_Your instructions_. Character for character, give back every line below.

_Provided entries_.
{"formula": "Ga3P2As", "sg": "P3m1", "xc": "GGA-PBE", "volume [Å³ per atom]": 22.2}
{"formula": "antifluorite rubidium sulfide", "xc": "r²SCAN", "volume [Å³ per atom]": 39.2, "experiment": "volume 37.31 Å³/atom (diffraction)"}
{"formula": "ordered ZrS0.5Se0.5Te", "sg": "P3m1", "case": "-2% uniaxial strain along [1-100]", "xc": "PBE+D3(BJ)", "volume [Å³ per atom]": 26.0}
{"formula": "GdGeNi2", "sg": "P63/mmc", "xc": "PBE+U", "volume [Å³ per atom]": 15.8}
{"formula": "K2PbSiTe4", "sg": "C2/m", "case": "+0.75% biaxial strain in the (001) plane", "xc": "GGA-PBE", "volume [Å³ per atom]": 34.6}
{"formula": "Li3Al2", "sg": "R-3m", "xc": "GGA-PBE", "volume [Å³ per atom]": 16.1}
{"formula": "ordered In0.75Al0.25P", "sg": "P-43m", "xc": "r²SCAN+D3(BJ)-ATM", "volume [Å³ per atom]": 24.1}
{"formula": "ReW", "sg": "Cmmm", "case": "+2% biaxial strain in the (100) plane", "xc": "r²SCAN", "volume [Å³ per atom]": 15.6}
{"formula": "HfRe3VZr", "sg": "P63mc", "case": "+1.5% biaxial strain in the (0001) plane", "xc": "GGA-PBEsol", "volume [Å³ per atom]": 17.0}
{"formula": "RbGeI3", "sg": "Pm-3m", "case": "at 0.5 GPa", "xc": "GGA-PBE", "volume [Å³ per atom]": 41.8, "experiment": "RbGeI3 (Pm-3m) at ambient pressure: volume 43.07 Å³/atom (diffraction)"}
{"formula": "Sn2Ge3Te5", "sg": "C2/m", "case": "+1% biaxial strain in the (001) plane", "xc": "MACE-MPA-0 (machine-learned potential)", "volume [Å³ per atom]": 29.6}
{"formula": "NbAs", "sg": "Fm-3m", "xc": "r²SCAN", "volume [Å³ per atom]": 18.1, "experiment": "NbAs (I41md): volume 17.39 Å³/atom (diffraction)"}
{"formula": "B2CrTa2", "sg": "P4/mbm", "xc": "GGA-PBE", "volume [Å³ per atom]": 11.4}
{"formula": "tungsten", "sg": "Im-3m", "xc": "PW91", "volume [Å³ per atom]": 16.2, "experiment": "volume 15.85 Å³/atom (diffraction)"}
{"formula": "ordered Sc0.625In0.25Ga0.125N", "sg": "Cm", "case": "+0.75% uniaxial strain along [100]", "xc": "PET-OMAD-S+D3(BJ) (machine-learned potential)", "volume [Å³ per atom]": 11.1}
{"formula": "BiLi2NbS6", "sg": "R3", "xc": "GGA-PBE", "volume [Å³ per atom]": 21.2}
{"formula": "strontium aluminum tantalate", "sg": "P4/mmm", "case": "+0.5% uniaxial strain along [100]", "xc": "PET-MAD-S 1.6 (machine-learned potential)", "volume [Å³ per atom]": 12.0}
{"formula": "paratellurite (tellurium dioxide)", "xc": "SevenNet-l3i5 (machine-learned potential)", "volume [Å³ per atom]": 15.7, "experiment": "volume 14.66 Å³/atom (diffraction)"}
{"formula": "Ag2BiS4Sb", "sg": "C2/m", "xc": "PET-OMat-S+D3(BJ) (machine-learned potential)", "volume [Å³ per atom]": 21.0}
{"formula": "Se2SiTi", "sg": "Pmm2", "xc": "LDA", "volume [Å³ per atom]": 19.1}
{"formula": "L12 FeNi3", "case": "at 5 GPa", "xc": "MACE-MPA-0 (machine-learned potential)", "volume [Å³ per atom]": 10.9, "experiment": "FeNi3 (Pm-3m) at ambient pressure: volume 11.14 Å³/atom (diffraction)"}
{"formula": "MoN2V", "sg": "P-6m2", "case": "+0.5% uniaxial strain along [11-20]", "xc": "MACE-MPA-0 (machine-learned potential)", "volume [Å³ per atom]": 9.4}
{"formula": "KLiN2Sn", "sg": "P-4m2", "case": "+1% biaxial strain in the (100) plane", "xc": "GGA-PBEsol", "volume [Å³ per atom]": 17.3}
{"formula": "CHfNbSi", "sg": "R3m", "xc": "GGA-PBE", "volume [Å³ per atom]": 14.9}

_Solved exercise_.
{"formula": "Ga3P2As", "sg": "P3m1", "xc": "GGA-PBE", "volume [Å³ per atom]": 22.2}
{"formula": "antifluorite rubidium sulfide", "xc": "r²SCAN", "volume [Å³ per atom]": 39.2, "experiment": "volume 37.31 Å³/atom (diffraction)"}
{"formula": "ordered ZrS0.5Se0.5Te", "sg": "P3m1", "case": "-2% uniaxial strain along [1-100]", "xc": "PBE+D3(BJ)", "volume [Å³ per atom]": 26.0}
{"formula": "GdGeNi2", "sg": "P63/mmc", "xc": "PBE+U", "volume [Å³ per atom]": 15.8}
{"formula": "K2PbSiTe4", "sg": "C2/m", "case": "+0.75% biaxial strain in the (001) plane", "xc": "GGA-PBE", "volume [Å³ per atom]": 34.6}
{"formula": "Li3Al2", "sg": "R-3m", "xc": "GGA-PBE", "volume [Å³ per atom]": 16.1}
{"formula": "ordered In0.75Al0.25P", "sg": "P-43m", "xc": "r²SCAN+D3(BJ)-ATM", "volume [Å³ per atom]": 24.1}
{"formula": "ReW", "sg": "Cmmm", "case": "+2% biaxial strain in the (100) plane", "xc": "r²SCAN", "volume [Å³ per atom]": 15.6}
{"formula": "HfRe3VZr", "sg": "P63mc", "case": "+1.5% biaxial strain in the (0001) plane", "xc": "GGA-PBEsol", "volume [Å³ per atom]": 17.0}
{"formula": "RbGeI3", "sg": "Pm-3m", "case": "at 0.5 GPa", "xc": "GGA-PBE", "volume [Å³ per atom]": 41.8, "experiment": "RbGeI3 (Pm-3m) at ambient pressure: volume 43.07 Å³/atom (diffraction)"}
{"formula": "Sn2Ge3Te5", "sg": "C2/m", "case": "+1% biaxial strain in the (001) plane", "xc": "MACE-MPA-0 (machine-learned potential)", "volume [Å³ per atom]": 29.6}
{"formula": "NbAs", "sg": "Fm-3m", "xc": "r²SCAN", "volume [Å³ per atom]": 18.1, "experiment": "NbAs (I41md): volume 17.39 Å³/atom (diffraction)"}
{"formula": "B2CrTa2", "sg": "P4/mbm", "xc": "GGA-PBE", "volume [Å³ per atom]": 11.4}
{"formula": "tungsten", "sg": "Im-3m", "xc": "PW91", "volume [Å³ per atom]": 16.2, "experiment": "volume 15.85 Å³/atom (diffraction)"}
{"formula": "ordered Sc0.625In0.25Ga0.125N", "sg": "Cm", "case": "+0.75% uniaxial strain along [100]", "xc": "PET-OMAD-S+D3(BJ) (machine-learned potential)", "volume [Å³ per atom]": 11.1}
{"formula": "BiLi2NbS6", "sg": "R3", "xc": "GGA-PBE", "volume [Å³ per atom]": 21.2}
{"formula": "strontium aluminum tantalate", "sg": "P4/mmm", "case": "+0.5% uniaxial strain along [100]", "xc": "PET-MAD-S 1.6 (machine-learned potential)", "volume [Å³ per atom]": 12.0}
{"formula": "paratellurite (tellurium dioxide)", "xc": "SevenNet-l3i5 (machine-learned potential)", "volume [Å³ per atom]": 15.7, "experiment": "volume 14.66 Å³/atom (diffraction)"}
{"formula": "Ag2BiS4Sb", "sg": "C2/m", "xc": "PET-OMat-S+D3(BJ) (machine-learned potential)", "volume [Å³ per atom]": 21.0}
{"formula": "Se2SiTi", "sg": "Pmm2", "xc": "LDA", "volume [Å³ per atom]": 19.1}
{"formula": "L12 FeNi3", "case": "at 5 GPa", "xc": "MACE-MPA-0 (machine-learned potential)", "volume [Å³ per atom]": 10.9, "experiment": "FeNi3 (Pm-3m) at ambient pressure: volume 11.14 Å³/atom (diffraction)"}
{"formula": "MoN2V", "sg": "P-6m2", "case": "+0.5% uniaxial strain along [11-20]", "xc": "MACE-MPA-0 (machine-learned potential)", "volume [Å³ per atom]": 9.4}
{"formula": "KLiN2Sn", "sg": "P-4m2", "case": "+1% biaxial strain in the (100) plane", "xc": "GGA-PBEsol", "volume [Å³ per atom]": 17.3}
{"formula": "CHfNbSi", "sg": "R3m", "xc": "GGA-PBE", "volume [Å³ per atom]": 14.9}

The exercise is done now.